On Discovering Steve Jobs’ June 2005 Commencement Address at Stanford
If you haven’t already read the commencement address that Steve Jobs gave to Stanford graduates in June 2005 I strongly suggest you do read it.
I was only made aware of this address earlier today. And although I already admire the man as one of the key people that has brought me the technology I embrace the most, after reading this speech my admiration of Jobs has escalated a few quantum levels.

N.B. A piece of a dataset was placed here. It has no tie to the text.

Band edges are those of the unstrained bulk crystals in HSE06, plus any spin–orbit shift from r²SCAN in VASP, lined up by the atoms' potentials in each slab's middle, and followed to the interface along any field there.", "check_against_measurements": {"summary": "The valence offsets were compared with published measurements on 103 pairs, whatever face was measured, and the conduction offsets on 40, many of them derived from measured gaps. They were 0.91 and 0.93 eV off (root mean square). Half of the valence offsets were within 0.38 eV, but 19 missed by over 1 eV, and the worst by 3.9 eV. Sorted afterwards, those with a face that is said to be made neutral by a partly filled plane, or with a warning of a field, did no better than predicting no change, and those with a gap of over 6 eV were about 1.2 eV off. The work and the dipole are unchecked. About a fifth of the library was added after this comparison: most of its magnets, ordered alloys and semimetals, every crystal of over 24 atoms, and those with Pr, Nd or a noble gas.", "properties": {"valence offset": {"bar": "missed, with a mean error in a change of 0.92 eV, against a bar of 0.35 and 1.76 for predicting no change", "least_change_taken_as_resolved": "0.95 eV"}, "conduction offset": {"bar": "missed, with a mean error in a change of 0.70 eV, against a bar of 0.35 and 1.42 for predicting no change", "least_change_taken_as_resolved": "0.95 eV"}}}, "known_limit": "Our DFT code often warns that a k-mesh, which is shifted off Γ, lacks the crystal's symmetry. For 107 bulk crystals with that warning, the HSE06 gaps were within 0.1 eV of VASP's. Its effect on the slabs is untested.", "warnings": ["Nothing tests how far the two crystals would react in time, or whether this interface could be grown. Other faces, endings or oxygen contents can give very different values."], "substrate": {"formula": "Rb2Se", "space_group": "Fm-3m", "lattice_lengths_A": [7.993, 7.993, 7.993], "face": "(111)", "cells_in_the_ending": 1, "outer_planes_before_relaxing": "Rb, Se at 1.2 Å, Rb at 2.3 Å", "on_the_relaxed_bare_face": "each element's outermost atom lies at a depth of 0.0 Å for Rb and 1.2 Å for Se", "hse06_gap_eV": 2.63, "r2scan_rvv10_gap_without_spin_orbit_coupling_eV": 2.12, "spin_orbit_coupling_included": true, "bare_ionisation_energy_eV": 3.39, "bare_electron_affinity_eV": 0.76}, "film": {"formula": "NaH", "space_group": "Fm-3m", "lattice_lengths_A": [4.759, 4.759, 4.759], "face": "(100)", "cells_in_the_ending": 1, "outer_planes_before_relaxing": "NaH, NaH at 2.4 Å", "on_the_relaxed_bare_face": "each element's outermost atom lies at a depth of 0.0 Å for H and 0.0 Å for Na", "note": "The lattice lengths 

["Sr", 0.574, 0.541, 0.7884], ["Sr", 0.818, 0.5583, 0.4635], ["La", 0.2292, 0.479, 0.7863], ["O", 0.8434, 0.4115, 0.6763], ["Sr", 0.059, 0.3041, 0.9122], ["La", 0.8677, 0.2938, 0.6295], ["O", 0.9906, 0.8135, 0.7876], ["O", 0.2789, 0.5767, 0.7371], ["Sr", 0.7302, 0.4153, 0.8834], ["O", 0.7069, 0.4322, 0.9503], ["Sr", 0.3118, 0.474, 0.8751], ["La", 0.9528, 0.5155, 0.8297], ["O", 0.7639, 0.4662, 0.7995], ["O", 0.5436, 0.5643, 0.5564], ["La", 0.8529, 0.0386, 0.4706]]}, "structure_after_r2scan": {"lattice_angstrom": [[11.782, 0.0, 0.0], [0.0, 11.782, 0.0], [0.0, 0.0, 37.076]], "sites_fractional": [["Ga", 0.996, 0.9903, 0.3941], ["In", 0.3271, 0.2533, 0.4202], ["Ga", 0.9849, 0.4935, 0.3934], ["In", 0.2625, 0.7661, 0.3962], ["Ga", 0.4645, 0.9737, 0.3813], ["In", 0.7786, 0.2701, 0.3951], ["Ga", 0.5413, 0.4573, 0.407], ["In", 0.7517, 0.7915, 0.4052], ["As", 0.1241, 0.3654, 0.3624], ["As", 0.3754, 0.142, 0.3588], ["As", 0.1132, 0.8671, 0.356], ["As", 0.3954, 0.6145, 0.3641], ["As", 0.6252, 0.3676, 0.3551], ["As", 0.8986, 0.131, 0.3553], ["As", 0.6185, 0.8717, 0.3546], ["As", 0.8701, 0.6398, 0.3607], ["Ga", 0.0117, 0.2603, 0.3179], ["In", 0.2455, 0.0007, 0.318], ["Ga", 0.9935, 0.7443, 0.3177], ["In", 0.2487, 0.4993, 0.3219], ["Ga", 0.5005, 0.2495, 0.317], ["In", 0.7562, 0.0079, 0.318], ["Ga", 0.4935, 0.7389, 0.3189], ["In", 0.7534, 0.5073, 0.3182], ["As", 0.1151, 0.125, 0.278], ["As", 0.385, 0.375, 0.278], ["As", 0.1151, 0.625, 0.278], ["As", 0.385, 0.875, 0.278], ["As", 0.6151, 0.125, 0.278], ["As", 0.885, 0.375, 0.278], ["As", 0.6151, 0.625, 0.278], ["As", 0.885, 0.875, 0.278], ["Ga", 0.0, 0.0, 0.2383], ["In", 0.25, 0.25, 0.2383], ["Ga", 0.0, 0.5, 0.2383], ["In", 0.25, 0.75, 0.2383], ["Ga", 0.5, 0.0, 0.2383], ["In", 0.75, 0.25, 0.2383], ["Ga", 0.5, 0.5, 0.2383], ["In", 0.75, 0.75, 0.2383], ["As", 0.1151, 0.375, 0.1986], ["As", 0.385, 0.125, 0.1986], ["As", 0.1151, 0.875, 0.1986], ["As", 0.385, 0.625, 0.1986], ["As", 0.6151, 0.375, 0.1986], ["As", 0.885, 0.125, 0.1986], ["As", 0.6151, 0.875, 0.1986], ["As", 0.885, 0.625, 0.1986], ["Ga", 0.0, 0.25, 0.1589], ["In", 0.25, 0.0, 0.1589], ["Ga", 0.0, 0.75, 0.1589], ["In", 0.25, 0.5, 0.1589], ["Ga", 0.5, 0.25, 0.1589], ["In", 0.75, 0.0, 0.1589], ["Ga", 0.5, 0.75, 0.1589], ["In", 0.75, 0.5, 0.1589], ["As", 0.1151, 0.125, 0.1192], ["As", 0.385, 0.375, 0.1192], ["As", 0.1151, 0.625, 0.1192], ["As", 0.385, 0.875, 0.1192], ["As", 0.6151, 0.125, 0.1192], ["As", 0.885, 0.375, 0.1192], ["As", 0.6151, 0.625, 0.1192], ["As", 0.885, 0.875, 0.1192], ["Ga", 0.0062, 0.9952, 0.0796], ["In", 0.2432, 0.2563, 0.0794], ["Ga", 0.0022, 0.4947,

For example, much is rightly made of Apple’s user interfaces. In this speech, Jobs provides some insight on how this came about:
Reed College at that time offered perhaps the best calligraphy instruction in the country. Throughout the campus every poster, every label on every drawer, was beautifully hand calligraphed. Because I had dropped out and didn’t have to take the normal classes, I decided to take a calligraphy class to learn how to do this. I learned about serif and san serif typefaces, about varying the amount of space between different letter combinations, about what makes great typography great. It was beautiful, historical, artistically subtle in a way that science can’t capture, and I found it fascinating.
None of this had even a hope of any practical application in my life. But ten years later, when we were designing the first Macintosh computer, it all came back to me. And we designed it all into the Mac. It was the first computer with beautiful typography. If I had never dropped in on that single course in college, the Mac would have never had multiple typefaces or proportionally spaced fonts. And since Windows just copied the Mac, its likely that no personal computer would have them. If I had never dropped out, I would have never dropped in on this calligraphy class, and personal computers might not have the wonderful typography that they do. Of course it was impossible to connect the dots looking forward when I was in college. But it was very, very clear looking backwards ten years later.
What a wonderful way to, as Jobs describes it, connect the dots.